I am wondering what would be an appropriate approach to increase the posterior predictive variance to account for this uncertainty. One thought is that I can follow a frequentest approach, using all the 10 inputs to train the model, then when using it for prediction, for each single prediction, the 2 known inputs will be fixed, while the other 8 will be sampled from a Monte Carlo simulation and then output the distribution of the prediction. But I would rather approaching this problem from the Bayesian paradigm, so here are my thoughts.
First I can not include the uncertain inputs in this way, following my previous question, because this mean I will have a parameter for each data sample. I want to make these uncertain inputs shared between all the samples, just like the covariance function parameters.

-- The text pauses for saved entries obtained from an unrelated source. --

First-principles data

Formula & Space group & System & Theory & Remark & Result \\
\hline
a-Al2O3 functionalized with OH at 7.2 groups/nm² & - & O atom (bonded to C, and to Al of the surface) of intact adsorbed HCOOH, θ = 0.90 nm⁻² & HSE06 ΔSCF on r2SCAN+rVV10 geometries & not checked against measurements; one small patch, and a learned potential made the glass; the surface is metastable, as it has a lower form; at best metastable, as a reacted form is lower & O 1s BE shift (reference: O attached to C in HCOOH vapor) 0.01 eV \\
cubic Si & Fd-3m & slip by 1/2[1-10] on (111), shuffle plane, p-type with a carrier density of 2×10²⁰ cm⁻³ & PBEsol on r2SCAN geometries & not checked against measurements & γus (normal and lateral relaxation) 1385 mJ/m² \\
a-InGaZnO4 functionalized with OH at 6.9 groups/nm² & - & surface O atom (bonded to H and In; donating an H bond to O; 0.4 Å above the adsorbate-free surface's top heavy atom) beside intact adsorbed SiMe2(NMe2)2, θ = 0.86 nm⁻² & r2SCAN ΔSCF on r2SCAN+rVV10 geometries & its lab check passed, but had no case like this; one small patch, and a learned potential made the glass; the surface is metastable, as it has a lower form; a bond of the surface opens & O 1s XPS binding energy referred to the vacuum level of the surface before adsorption and calibrated to a single measured peak 534.85 eV; O 1s binding energy shift relative to the substrate peak 0.30 eV; initial-state part of BE(O 1s) − BE(substrate O 1s) -0.80 eV; final-state term of ΔEB(O 1s) relative to the substrate peak 1.10 eV \\
zinc-blende GeSi & F-43m & substitutional arsenic on the germanium site (As_Ge), dopant-favourable growth limit, (Δμ_As, Δμ_Ge) = (-0.24, 0) eV with respect to the elements & r2SCAN with HSE06 band edges & not checked against measurements & defect formation energy ΔHD,q (q = +1, EF = EV) 0.03 eV; formation energy with the Fermi level at midgap 0.57 eV \\
aqueous cleavage of the Si-O bond of Si(OH)2-O in the ring Si(OH)2O(Si(OH)2O) (a cluster model of strained SiO2) by HF with H3O⁺ & - & 3 extra explicit H2O, [preassociated etchant] = 1 M, associative alternative to the lowest-energy path found & r2SCAN-D4/SMD//B3LYP-D4 & this method missed its lab check & activation free energy at 25 °C (largest rise from the reactants or any earlier minimum) 31.7 kJ mol⁻¹ \\
gas-phase reaction WOI3 → WI3 + O & - & - & r2SCAN-D4//PBE0-D3(BJ) & not checked against measurements & enthalpy of reaction at 298 K 699.5 kJ mol⁻¹ \\
CH2NC* → CH2* + CN* step on Si-terminated RhSi(011), MnP prototype, with b < a < c & - & - & optB88-vdW//rev-vdW-DF2 & not checked against measurements & reaction energy E_rxn, non-interacting separate adsorbates 0.09 eV \\
bare (110) facet of IrO2 & - & etch step Cl2(g) → 2 Cl (each on 1 Ir) (Cl2 breaking its Cl-Cl bond), 1.20 nm² slab cell & r2SCAN+rVV10 & the saddle may be that of another motion & Bader charge of the reacting Ir at the TS 1.70 e \\
4H-SiC & - & nitrogen–oxygen complex (N_i–O_i), 4H polytype, charge +1, Cs symmetry, local vibrational mode: the 3rd highest of 5 found about its light atoms, shared by the defect's N and O & r²SCAN & - & angle between the c axis and the displacement of the defect O atom 9 degrees \\
gas-phase reaction Al(CH3CH(CH3)O)(CH3)2 + Si(OOH)(OSiH3)3 → Al(OOSi(OSiH3)3)(CH3CH(CH3)O)(CH3) + CH4 & - & second reactant: a molecular model of a hydroperoxide; surface modeled: silica & r2SCAN-D4//ωB97X-D3(BJ) & not checked against measurements; another of the model's groups binds in the highest saddle, which may lie too low & activation enthalpy ΔH‡ at 298 K for the singlet pathway from isolated reactants -49.9 kJ mol⁻¹ \\
ring species CH2CH2CH2CH2CH2CH2 adsorbed on TiSi(210) with Si as the outermost layer (b axis shortest, a axis longest) & - & - & detailed balance with unit sticking on r2SCAN+rVV10//rev-vdW-DF2 & the same calculation in rev-vdW-DF2 missed its lab check on binding energies & log10 of the thermal desorption rate constant k_des in s⁻¹ at 200 °C 9.5; log10 of the thermal desorption rate constant k_des in s⁻¹ at 300 °C 10.5; log10 of the thermal desorption rate constant k_des in s⁻¹ at 400 °C 11.2 \\
reaction Zn(hfac)* → Zn* + hfac* on Ru(0001) & - & hfac: hexafluoroacetylacetonate & RPBE//rev-vdW-DF2 & the saddle has no imaginary mode on a rigid slab; an earlier saddle may be higher & activation energy from the adsorbed reactant 0.08 eV \\
(0001)-oriented GaN with an otherwise H-terminated surface and one Sc in place of the nearest top atom of the same kind that is not bound to the reacting site & - & reaction CH3* + H* → CH4(g) (recombinative desorption) at two neighbouring top atoms (Ga-CH3 and Ga-H), 75% H coverage of the top-layer atoms, lateral cell area 1.05 nm² & HSE06-D3(BJ)//r2SCAN+rVV10 & r2SCAN+rVV10 missed its lab check on barriers; the surface rearranged as it relaxed & barrier height 3.56 eV; Eb,rev referenced to the adsorbed products 0.55 eV \\
B2 PdBe & - & crystal structure from r2SCAN & HSE06 & the lattice has imaginary phonons at 295 K in one or more functionals & ρ₀λ product (constant mean free path approximation) 8.44 ×10⁻¹⁶ Ω m² \\
short-circuited Cr(111)/wurtzite Al0.75Sc0.25N(0001)/Cr(111) capacitor & - & monodomain layer 8 cation planes thick, lower-fraction cation ordered into zigzag chains, abrupt junctions, bcc Cr strained to be commensurate with the layer & r2SCAN+rVV10 & not checked against measurements & lower principal epitaxial strain of the electrode on the film (tensile positive) -7.1 %; principal strain ε_max of the electrode constrained to the film lattice (negative if compressive) -6.5 % \\
gas-phase dissociative electron attachment e⁻ + InH(NMe2) → In(NMe2)⁻ + H & - & - & PBE0-D3(BJ)//ωB97X-D3(BJ) & not checked against measurements & thermochemical threshold Eth(0 K) 0.82 eV \\
amorphous SiO2 with 4.1 OH per 100 Å² of surface & - & reaction [C5H9O2]* + Ru(EtCp)2 → EtCp* + [C5H9O2]Ru(EtCp) (Ru(EtCp)2 = bis(ethylcyclopentadienyl)ruthenium) at a full inhibitor layer of pivalic acid (bound by tBuCOOH + OH* → C5H9O2* + H2O; 2.8 per nm²), in-plane cell area 1.45 nm² & r2SCAN+rVV10 & not checked against measurements; from a constrained structure, not a true saddle; one patch of a glass that a learned potential made; the slab has a lower form & ETS − E(separated reactants) 4.06 eV; reaction barrier from the adsorbed state 4.72 eV \\
reaction Ir(CH2CHCH2)(CO)2* → Ir(CH2CHCH2)(CO)* + CO* on Si-terminated IrSi(011) (axes b < a < c) & - & - & RPBE//rev-vdW-DF2 & the barrier may be too low, as DFT didn't follow the whole path & activation energy from the adsorbed reactant 0.49 eV \\
aqueous reaction of water with the SiO2 model cluster SiF3-OSiH3 that breaks the Si–O bond & - & model with 3 extra explicit waters, reacting associatively in pure water & PBE0-D3(BJ)/SMD//B3LYP-D4 & this method missed its lab check & reactant-complex free energy at 25 °C, referenced to the free reactants 24.1 kJ mol⁻¹; G(TS1) − G(separated reactants) for Si–O formation at 25 °C 30.8 kJ mol⁻¹; free-energy difference at 25 °C (first intermediate, an adduct, minus separated reactants) 10.7 kJ mol⁻¹; Gibbs free energy of the second intermediate (adduct) relative to the separated reactants at 25 °C 4.5 kJ mol⁻¹; free energy of the third transition state (Si-O bond breaking with hydrogen transfer) with respect to the isolated reactants at 25 °C 31.8 kJ mol⁻¹; Gibbs free energy of the product complex relative to the separated reactants at 25 °C 13.1 kJ mol⁻¹ \\
gas-phase dissociative electron attachment e⁻ + SnH2Et → SnH2 + C2H5⁻ & - & - & PBE0-D3(BJ)//ωB97X-D3(BJ) & not checked against measurements & thermochemical threshold Eth(0 K) 1.95 eV \\
monoclinic HfO2 & P21/c & carbon–hydrogen complex (C_O–H_i), 3-fold Hf-coordinated O site, mean distance 2.08 Å, total magnetic moment 0 μB for q = +3 and 1 μB for q = +2, metastable configuration for q = +2 & r²SCAN & it has rearranged away from the named sites; one charge is never the lowest (negative U); the host also self-traps holes; such barriers missed their lab check, and real ones can be far lower & hole capture barrier Eb (classical, CCD, initial charge state q = +2) 1.70 eV \\
borosilicate glass (Si30B8O72 model, Si:B = 15:4) & - & reaction Si-O + H2O → Si-OH + H-O of one molecule with one Si-O bond, search over bonds of this kind, lowest result & PBE0-D3(BJ) on r2SCAN+rVV10 geometries & barely checked against measurements; the glass is a bond-switching model; probably about 0.2 eV too low, to judge by coupled cluster on molecules & transition state energy ETS (referenced to the free gas and pristine glass) 0.46 eV \\
N in place of O at the 180° domain wall on (010) in polar orthorhombic (Pca21) HfO2 & - & with the tetragonal pattern kept and the polar layers in register, charge -1, defect at (0.25, 0.75, 0.25) of the non-polar parent's cell, 3-fold O site, one defect per 106 Å² of wall & LDA on r2SCAN+rVV10 geometries & not checked against measurements; uncorrected for its images' field, which can attract the wall & binding energy of the defect to the domain wall, positive for attraction 0.148 eV; absolute energy difference between the two domains 0.003 eV \\
the reaction CH3NC(CH3)NCH* → CH3NC(CH3)NC* + H* on Ni(111) & - & - & harmonic transition-state theory on rev-vdW-DF2 & this method missed its lab check on barriers & log10(k1/s⁻¹), forward step, T = 200 °C 9.2; log10(k1/s⁻¹), forward step, T = 300 °C 9.9; log10(k1/s⁻¹), forward step, T = 400 °C 10.4; log10 kb (s⁻¹ per site, unit coverages) at 300 °C 5.8 \\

Another approach would be to include them in the mean function as coefficients, and using their known distributions as priors, but to my understanding, for example if I am using a linear function, I will need to find a way to make them coefficients of the known 2 inputs, which may not be optimal, neither represent the fact that they are independent variables just like the other 2 inputs, so they should not depend on these 2 inputs.
If include all the 10 inputs in a regular way, I get good prediction, and the true value is inside the 95 % credible intervals, which is my goal, however I think this is biased, because in reality we will not have all the inputs available for predictions. for example in this image I am including some of the important unknown inputs in the training.
while here I am just training on the 2 known inputs, my problem is that I want to find a way to increase the uncertainty in the prediction so I more or less make sure that most of the time, the actual value lives in the credible interval, and I also want to avoid going to the frequentest approach.
So, in short, is there a way I can have the 8 unknown inputs (they have 8 known distributions) as shared parameters between all the data points while treating them as independent variables, just like the 2 known inputs?